Broughdale Cameras, Signs, Security Personnel 6

Police cameras looking over Broughdale Avenue.

London's law enforcement chiefs met criticism for their surprise information backchannel with Western at Thursday's Police Services Board meeting.

The new plan between police and Western University allows police to detail students charged with crimes to their school, so Western can punish the students themselves.

Executives from the University Students' Council attended the meeting with a spirited statement in hand — reading their remarks to the board and censuring them for forging the controversial agreement.

“Yesterday we had a council meeting where we have 46 councillors and our executive and associates there,” president Bardia Jalayer told the board. “We received over 40 minutes of questions from our councillors with concerns about this [agreement] and the reason they don’t know what’s going on, and this is something that I would like to bring to the attention of the police board."

The statement, which wholly rejects the memo, is a splinter in the tenuous partnership between the USC, Western University and police — its presentation to the board only emphasized their disagreement.

Before Jalayer read the remarks, the board opened its discussion of the memo. It was a brief but revealing back-and-forth, as the top city and police officials discussed the memo for the first time publicly.

Susan Toth, a lawyer and Brescia University College prof, began by admitting the agreement should have been debated publicly when it was first brought to the table in June, months before it was quietly revealed.

“This should have been immediately discussed at a public session when it was first placed before us, and I do want to apologize for that, that wasn’t done,” she said.

Toth said the board had been working closely with Western to clarify ambiguous language and address privacy concerns.

“Numerous changes were requested by the board to try to tighten the document and try to minimize those intrusions into privacy,” she said. “For example, we put in tighter restrictions on the length of time the university would be able to have these documents in their possession before they have to be destroyed.”
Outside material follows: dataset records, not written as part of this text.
Relaxed structures from a DFT study of Ir on Hf's site in HfO2 (P21/c)

They can include metastable forms and reference structures, such as a clean host or a free molecule. Learned potentials proposed many of the starting structures, and made any amorphous part.

A periodic cell (Hf23IrO48, net moment 1 μB), relaxed in DD-RSH-CAM:
72
Lattice="5.9776 -5.1817 -5.2301 5.9776 5.1817 -5.2301 3.3847 0 10.4407" pbc="T T T"
O 8.487 0.888 -7.04
Hf 10.175 -0.226 -6.746
Hf 7.276 -2.844 -6.306
Hf 7.311 2.406 -6.315
O 8.99 -1.74 -5.993
O 10.851 1.264 -5.372
O 11.298 -1.275 -5.122
O 6.204 -1.221 -5.112
O 6.229 4.037 -5.079
O 7.987 -3.563 -4.416
O 8.049 1.723 -4.437
Hf 9.764 2.789 -4.162
Hf 9.701 -2.422 -4.138
Hf 6.869 0.226 -3.706
Hf 11.984 0.196 -3.724
O 8.566 -0.89 -3.409
O 5.349 -3.918 -2.771
O 10.419 1.323 -2.759
O 5.319 1.361 -2.729
O 5.772 -1.344 -2.504
O 10.881 -1.343 -2.508
O 5.844 3.874 -2.502
O 7.655 -4.269 -1.88
O 12.718 0.887 -1.861
O 2.513 0.881 -1.838
O 7.622 0.88 -1.826
Hf 4.211 -0.21 -1.539
Hf 9.331 -0.213 -1.541
Hf 14.456 -0.168 -1.537
Hf 6.434 -2.784 -1.103
Hf 6.456 2.373 -1.076
O 3.054 -1.716 -0.795
O 8.151 -1.713 -0.803
O 8.152 3.498 -0.796
O 4.886 1.249 -0.12
O 9.993 1.26 -0.135
O 5.359 -1.269 0.108
O 10.46 -1.255 0.109
O 7.198 -3.498 0.744
O 7.202 1.706 0.777
O 12.298 1.704 0.775
Hf 8.898 -2.379 1.071
Hf 8.903 2.817 1.083
Hf 6.017 0.214 1.511
Hf 11.119 0.213 1.522
Ir 0.947 0.125 1.717
O 2.595 -0.879 1.819
O 7.712 -0.894 1.817
O 12.825 -0.897 1.844
O 7.71 4.294 1.815
O 9.58 -3.859 2.439
O 4.454 1.316 2.485
O 9.569 1.337 2.479
O 4.893 -1.338 2.716
O 10.015 -1.339 2.723
O 10.027 3.856 2.722
O 6.767 0.899 3.377
Hf 3.402 -0.216 3.708
Hf 8.468 -0.207 3.692
Hf 5.583 -2.811 4.132
Hf 5.601 2.389 4.127
O 7.252 -1.67 4.432
O 7.307 3.499 4.432
O 9.01 -3.796 4.966
O 4.035 1.264 5.079
O 9.135 1.303 5.089
O 4.484 -1.254 5.336
O 6.349 1.725 5.994
Hf 8.06 -2.405 6.273
Hf 8.063 2.851 6.289
Hf 5.18 0.222 6.728
O 6.866 -0.885 7.033

A periodic cell (Hf23IrO48, charge -1), relaxed in DD-RSH-CAM:
72
Lattice="5.9776 -5.1817 -5.2301 5.9776 5.1817 -5.2301 3.3847 0 10.4407" pbc="T T T"
O 8.478 0.874 -7.041
Hf 10.194 -0.224 -6.765
Hf 7.285 -2.861 -6.308
Hf 7.31 2.411 -6.32
O 8.999 -1.736 -6.006
O 10.87 1.246 -5.379
O 11.303 -1.281 -5.119
O 6.211 -1.214 -5.117
O 6.207 4.026 -5.117
O 7.984 -3.541 -4.419
O 8.05 1.726 -4.444
Hf 9.688 -2.43 -4.151
Hf 9.779 2.793 -4.168
Hf 6.873 0.227 -3.718
Hf 11.983 0.191 -3.73
O 8.572 -0.886 -3.414
O 5.303 -3.896 -2.769
O 10.415 1.32 -2.764
O 5.321 1.341 -2.747
O 5.792 -1.345 -2.515
O 10.879 -1.344 -2.508
O 5.823 3.828 -2.483
O 2.522 0.869 -1.851
O 12.709 0.874 -1.868
O 7.677 -4.262 -1.805
O 7.626 0.876 -1.834
Hf 4.219 -0.225 -1.554
Hf 9.337 -0.217 -1.544
Hf 14.464 -0.167 -1.544
Hf 6.441 -2.802 -1.122
Hf 6.447 2.361 -1.084
O 3.067 -1.736 -0.821
O 8.155 -1.707 -0.804
O 8.151 3.478 -0.806
O 4.887 1.239 -0.133
O 9.995 1.258 -0.142
O 5.369 -1.271 0.094
O 10.464 -1.256 0.107
O 7.189 -3.48 0.766
O 7.206 1.697 0.773
O 12.3 1.699 0.77
Hf 8.904 -2.386 1.063
Hf 8.903 2.812 1.072
Hf 6.018 0.204 1.506
Hf 11.125 0.211 1.518
O 2.696 -0.899 1.8
O 7.727 -0.891 1.81
O 12.824 -0.9 1.831
Ir 0.974 0.094 1.772
O 7.713 4.29 1.804
O 9.601 -3.878 2.4
O 4.466 1.313 2.472
O 9.571 1.334 2.469
O 10.017 -1.35 2.719
O 4.957 -1.346 2.717
O 10.034 3.848 2.703
O 6.782 0.907 3.364
Hf 3.387 -0.233 3.679
Hf 8.472 -0.216 3.688
Hf 5.596 -2.813 4.125
Hf 5.604 2.385 4.116
O 7.237 -1.647 4.433
O 7.292 3.508 4.423
O 8.957 -3.729 4.858
O 4.053 1.26 5.061
O 9.136 1.3 5.077
O 4.479 -1.259 5.322
O 6.366 1.717 5.979
Hf 8.081 -2.428 6.265
Hf 8.077 2.864 6.274
Hf 5.194 0.215 6.705
O 6.877 -0.899 7.024

A periodic cell (Hf23IrO48, charge -2, net moment 1 μB), relaxed in DD-RSH-CAM:
72
Lattice="5.9776 -5.1817 -5.2301 5.9776 5.1817 -5.2301 3.3847 0 10.4407" pbc="T T T"
O 8.432 0.799 -7.032
Hf 10.264 -0.19 -6.803
Hf 7.362 -2.81 -6.305
Hf 7.324 2.339 -6.34
O 9.035 -1.686 -6.019
O 10.863 1.238 -5.276
O 6.179 3.789 -5.177
O 6.221 -1.279 -5.119
O 11.373 -1.244 -5.096
O 8.072 -3.312 -4.38
O 8.046 1.735 -4.431
Hf 9.815 -2.328 -4.152
Hf 9.774 2.813 -4.155
Hf 4.686 -2.439 -4.094
Hf 6.884 0.192 -3.728
Hf 11.989 0.24 -3.694
O 8.636 -0.831 -3.421
O 5.328 1.254 -2.775
O 10.426 1.35 -2.709
O 5.086 -3.711 -2.558
O 5.836 -1.315 -2.519
O 10.908 -1.317 -2.492
O 5.62 3.682 -2.427
O 2.605 0.949 -1.903
O 7.62 0.865 -1.828
O 12.732 0.867 -1.81
O 7.61 -4.289 -1.62
Hf 4.236 -0.232 -1.558
Hf 14.452 -0.227 -1.557
Hf 9.325 -0.213 -1.526
Hf 6.42 -2.838 -1.107
Hf 6.431 2.361 -1.109
O 3.075 -1.767 -0.848
O 8.16 -1.703 -0.796
O 8.17 3.421 -0.845
O 4.88 1.258 -0.133
O 9.982 1.254 -0.125
O 10.467 -1.26 0.111
O 5.35 -1.245 0.099
Ir 1.167 0.18 0.79
O 7.181 1.722 0.804
O 12.271 1.725 0.793
O 7.156 -3.403 0.869
Hf 8.897 -2.388 1.07
Hf 8.902 2.802 1.055
Hf 6.003 0.205 1.52
Hf 11.123 0.207 1.513
O 2.697 -0.793 1.713
O 7.736 -0.859 1.798
O 12.814 -0.877 1.771
O 7.741 4.32 1.793
O 9.592 -3.881 2.47
O 9.549 1.333 2.468
O 4.47 1.361 2.485
O 10.018 -1.365 2.717
O 4.929 -1.334 2.706
O 10.051 3.837 2.7
O 6.759 0.863 3.398
Hf 3.248 -0.171 3.633
Hf 8.466 -0.244 3.694
Hf 5.571 -2.786 4.136
Hf 5.584 2.366 4.131
O 7.287 -1.724 4.415
O 7.275 3.471 4.411
O 9.053 -3.9 5.06
O 9.143 1.214 5.077
O 4.029 1.26 5.099
O 4.479 -1.262 5.325
O 6.343 1.692 5.978
Hf 8.041 2.803 6.332
Hf 5.161 0.203 6.721
O 6.868 -0.905 7.022

A periodic cell (Hf23IrO48, charge -3), relaxed in DD-RSH-CAM:
72
Lattice="5.9776 -5.1817 -5.2301 5.9776 5.1817 -5.2301 3.3847 0 10.4407" pbc="T T T"
O 8.415 0.783 -7.013
Hf 10.259 -0.192 -6.788
Hf 7.322 2.359 -6.328
Hf 7.388 -2.876 -6.239
O 9.05 -1.689 -6.009
O 10.867 1.234 -5.259
O 6.125 3.717 -5.188
O 6.218 -1.285 -5.106
O 11.389 -1.244 -5.085
O 8.043 1.751 -4.421
O 8.054 -3.247 -4.31
Hf 9.775 2.82 -4.157
Hf 4.69 -2.446 -4.083
Hf 9.79 -2.323 -4.148
Hf 6.883 0.194 -3.733
Hf 12.004 0.234 -3.675
O 8.654 -0.785 -3.424
O 5.341 1.256 -2.775
O 10.429 1.356 -2.701
O 5.068 -3.704 -2.535
O 5.84 -1.312 -2.513
O 10.902 -1.313 -2.482
O 5.609 3.683 -2.415
O 2.668 0.998 -1.971
O 7.617 0.866 -1.818
O 12.74 0.869 -1.803
O 7.596 -4.301 -1.599
Hf 4.229 -0.23 -1.563
Hf 9.323 -0.209 -1.52
Hf 14.505 -0.23 -1.517
Hf 6.417 -2.841 -1.102
Hf 6.426 2.365 -1.107
O 3.116 -1.81 -0.882
O 8.174 3.42 -0.86
O 8.163 -1.709 -0.799
O 4.883 1.257 -0.133
O 9.98 1.251 -0.121
O 10.461 -1.262 0.121
O 5.359 -1.243 0.102
Ir 1.16 0.2 0.619
O 7.188 1.723 0.802
O 12.255 1.729 0.809
O 7.159 -3.404 0.877
Hf 8.907 -2.398 1.081
Hf 8.909 2.811 1.054
Hf 6.009 0.208 1.519
Hf 11.115 0.201 1.532
O 2.695 -0.763 1.643
O 7.735 -0.866 1.794
O 12.804 -0.877 1.785
O 7.755 4.314 1.806
O 9.602 -3.903 2.463
O 9.543 1.338 2.472
O 4.475 1.359 2.479
O 10.006 -1.382 2.723
O 4.925 -1.335 2.699
O 10.081 3.83 2.685
O 6.769 0.866 3.387
Hf 3.23 -0.167 3.591
Hf 8.479 -0.26 3.701
Hf 5.577 -2.793 4.14
Hf 5.59 2.365 4.123
O 7.273 -1.712 4.422
O 7.242 3.494 4.419
O 8.974 -3.867 5.051
O 9.145 1.188 5.079
O 4.023 1.257 5.086
O 4.475 -1.261 5.313
O 6.346 1.679 5.947
Hf 8.027 2.807 6.339
Hf 5.165 0.204 6.709
O 6.874 -0.902 7.015

A periodic cell (Hf23IrO48, charge +1, net moment 2 μB), relaxed in DD-RSH-CAM:
72
Lattice="5.9776 -5.1817 -5.2301 5.9776 5.1817 -5.2301 3.3847 0 10.4407" pbc="T T T"
O 8.5 0.898 -7.049
Hf 10.159 -0.241 -6.739
Hf 7.321 2.401 -6.317
O 8.976 -1.749 -5.961
O 10.846 1.268 -5.385
O 11.291 -1.278 -5.118
O 6.201 -1.22 -5.119
O 6.258 4.067 -5.033
O 7.918 -3.622 -4.372
O 8.062 1.7 -4.445
Hf 9.771 2.762 -4.173
Hf 9.753 -2.401 -4.121
Hf 6.869 0.222 -3.704
Hf 12.001 0.199 -3.728
O 8.552 -0.927 -3.401
O 5.39 -3.92 -2.808
O 10.422 1.307 -2.767
O 5.326 1.378 -2.721
O 10.887 -1.353 -2.521
O 5.76 -1.342 -2.506
O 5.876 3.915 -2.498
O 7.629 -4.314 -1.87
O 12.722 0.889 -1.869
O 2.502 0.894 -1.816
O 7.627 0.873 -1.828
Hf 4.202 -0.202 -1.535
Hf 9.337 -0.217 -1.543
Hf 14.453 -0.164 -1.537
Hf 6.426 -2.765 -1.097
Hf 6.471 2.37 -1.074
O 3.051 -1.705 -0.78
O 8.153 -1.725 -0.812
O 8.161 3.491 -0.794
O 4.875 1.251 -0.11
O 9.995 1.26 -0.137
O 5.362 -1.274 0.106
O 10.462 -1.254 0.102
O 7.198 -3.496 0.735
O 7.198 1.705 0.775
O 12.304 1.699 0.766
Hf 8.895 -2.375 1.064
Hf 8.906 2.812 1.091
Hf 6.012 0.214 1.51
Hf 11.124 0.214 1.513
Ir 0.967 0.147 1.716
O 2.537 -0.902 1.826
O 7.707 -0.893 1.815
O 7.717 4.295 1.816
O 12.825 -0.909 1.863
O 9.575 -3.85 2.436
O 4.432 1.307 2.487
O 9.577 1.333 2.478
O 4.865 -1.346 2.708
O 10.012 -1.332 2.716
O 10.025 3.858 2.739
O 6.759 0.901 3.373
Hf 3.419 -0.223 3.733
Hf 8.463 -0.193 3.688
Hf 5.581 -2.818 4.129
Hf 10.631 -2.818 4.097
Hf 5.606 2.391 4.136
O 7.246 -1.662 4.43
O 7.324 3.499 4.441
O 9.016 -3.788 4.958
O 4.039 1.26 5.082
O 9.138 1.314 5.091
O 4.488 -1.254 5.343
O 6.353 1.727 6
Hf 8.045 -2.388 6.26
Hf 8.062 2.848 6.296
Hf 5.176 0.225 6.738
O 6.859 -0.878 7.041

A periodic cell (Hf23IrO48, charge +2, net moment 1 μB), relaxed in DD-RSH-CAM:
72
Lattice="5.9776 -5.1817 -5.2301 5.9776 5.1817 -5.2301 3.3847 0 10.4407" pbc="T T T"
O 8.512 0.901 -7.069
Hf 10.172 -0.227 -6.752
Hf 7.289 -2.773 -6.35
Hf 7.332 2.375 -6.325
O 8.996 -1.745 -5.973
O 10.845 1.287 -5.378
O 6.207 -1.28 -5.113
O 11.318 -1.255 -5.134
O 6.276 3.999 -5.054
O 8.075 1.675 -4.46
O 7.982 -3.617 -4.406
Hf 9.749 2.776 -4.176
Hf 9.83 -2.363 -4.118
Hf 6.878 0.21 -3.704
Hf 12.013 0.218 -3.72
O 8.558 -0.95 -3.401
O 5.366 -3.897 -2.782
O 10.448 1.32 -2.762
O 5.331 1.383 -2.718
O 5.843 3.955 -2.553
O 5.744 -1.329 -2.501
O 10.909 -1.339 -2.522
O 7.578 -4.286 -1.974
O 12.762 0.903 -1.852
O 2.499 0.905 -1.802
O 7.64 0.885 -1.85
Hf 14.443 -0.225 -1.555
Hf 4.206 -0.183 -1.519
Hf 9.34 -0.215 -1.545
Hf 6.427 -2.747 -1.085
Hf 6.48 2.385 -1.098
O 3.052 -1.704 -0.788
O 8.15 -1.709 -0.801
O 8.15 3.511 -0.805
O 4.875 1.27 -0.108
O 10.002 1.264 -0.146
O 5.355 -1.259 0.112
O 10.459 -1.259 0.096
O 7.221 -3.515 0.712
O 7.199 1.706 0.754
O 12.308 1.704 0.76
Hf 8.894 -2.37 1.07
Hf 8.913 2.803 1.072
Hf 6.019 0.221 1.511
Hf 11.127 0.212 1.501
Ir 0.877 0.232 1.563
O 2.437 -0.858 1.788
O 7.698 -0.903 1.823
O 7.722 4.283 1.827
O 12.817 -0.915 1.852
O 9.543 -3.832 2.525
O 4.439 1.332 2.493
O 9.575 1.326 2.473
O 4.805 -1.325 2.695
O 10.028 -1.324 2.714
O 10.027 3.849 2.731
O 6.751 0.881 3.385
Hf 3.366 -0.194 3.702
Hf 8.465 -0.195 3.681
Hf 5.572 -2.805 4.121
Hf 5.595 2.379 4.147
O 7.299 -1.719 4.426
O 7.33 3.466 4.439
O 4.008 1.258 5.102
O 9.145 1.279 5.095
O 9.2 -4.007 5.245
O 4.487 -1.249 5.331
O 6.324 1.719 6.014
Hf 7.998 -2.343 6.3
Hf 8.043 2.821 6.306
Hf 5.141 0.222 6.751
O 6.842 -0.86 7.044

A periodic cell (Hf23IrO48, charge +1, net moment 2 μB), relaxed in HSE06:
72
Lattice="5.9776 -5.1817 -5.2301 5.9776 5.1817 -5.2301 3.3847 0 10.4407" pbc="T T T"
O 8.492 0.894 -7.039
Hf 10.155 -0.243 -6.738
Hf 7.315 2.398 -6.317
O 8.98 -1.755 -5.973
O 10.838 1.266 -5.384
O 11.302 -1.275 -5.123
O 6.212 -1.218 -5.122
O 6.258 4.067 -5.036
O 7.921 -3.606 -4.371
O 8.056 1.707 -4.434
Hf 9.777 2.762 -4.17
Hf 9.758 -2.394 -4.123
Hf 6.863 0.224 -3.703
Hf 11.997 0.202 -3.726
O 8.557 -0.919 -3.411
O 5.374 -3.919 -2.801
O 10.413 1.308 -2.763
O 5.317 1.382 -2.718
O 10.896 -1.355 -2.525
O 5.768 -1.344 -2.509
O 5.878 3.907 -2.499
O 12.716 0.881 -1.859
O 7.63 -4.32 -1.847
O 2.497 0.886 -1.805
O 7.622 0.866 -1.818
Hf 4.207 -0.203 -1.537
Hf 9.34 -0.218 -1.542
Hf 14.455 -0.164 -1.539
Hf 6.425 -2.765 -1.099
Hf 6.466 2.363 -1.072
O 3.054 -1.71 -0.787
O 8.161 -1.733 -0.824
O 8.164 3.483 -0.806
O 4.864 1.248 -0.104
O 9.987 1.26 -0.136
O 5.369 -1.272 0.104
O 10.471 -1.253 0.098
O 7.193 -3.49 0.744
O 7.193 1.713 0.786
O 12.3 1.704 0.778
Hf 8.897 -2.371 1.065
Hf 8.91 2.814 1.091
Hf 6.014 0.214 1.51
Hf 11.118 0.217 1.511
Ir 0.969 0.153 1.716
O 2.553 -0.903 1.82
O 7.713 -0.887 1.805
O 7.721 4.302 1.804
O 12.827 -0.904 1.853
O 9.569 -3.85 2.435
O 4.425 1.308 2.489
O 9.567 1.333 2.482
O 4.877 -1.347 2.705
O 10.022 -1.333 2.712
O 10.033 3.857 2.738
O 6.754 0.896 3.383
Hf 3.427 -0.228 3.736
Hf 8.464 -0.198 3.689
Hf 5.582 -2.819 4.129
Hf 10.626 -2.819 4.093
Hf 5.607 2.392 4.136
O 7.249 -1.666 4.422
O 7.33 3.494 4.43
O 9.002 -3.785 4.953
O 4.033 1.261 5.085
O 9.129 1.312 5.094
O 4.498 -1.255 5.343
O 6.344 1.731 6.009
Hf 8.048 -2.386 6.259
Hf 8.059 2.845 6.294
Hf 5.176 0.224 6.738
O 6.864 -0.873 7.033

Toth emphasized the plan is a pilot project. Although students were not consulted in the original document, she encouraged students and other members of the community to now provide feedback.

She restated what Western and police have both said: that only students charged with serious offences will be pushed through the new private channel. The memo, however, says that any provincial or federal offence is covered.

Mo Salih, city councilor and the board's chair, said he was the only member of the board opposed to the agreement — and still cannot support it.

“I was the one member who did not support this. I can understand the intent of making sure we have a safer community and doing what we can,” he said. “For me, I just didn’t support it based on the information sharing and the privacy concerns.”

USC president Bardia Jayaler then stepped up to the microphone in the gallery, as it opened to community concerns after the meeting. He had been sitting with two other USC executives in the gallery throughout the meeting.

The chair welcomed him, congratulating the student government on planning Purple Fest as alternative programming for students the weekend of Fake Homecoming. 

Jayaler read the entirety of the USC’s statement on the memorandum, published by the Gazette Thursday, renouncing the agreement for a lack of student consultation and infringement on privacy.

"The USC does not endorse this agreement, nor were we involved in the ideation or creation of this agreement," he said. "We are not comfortable with the precedent this agreement sets and the potential impact it may have on our students."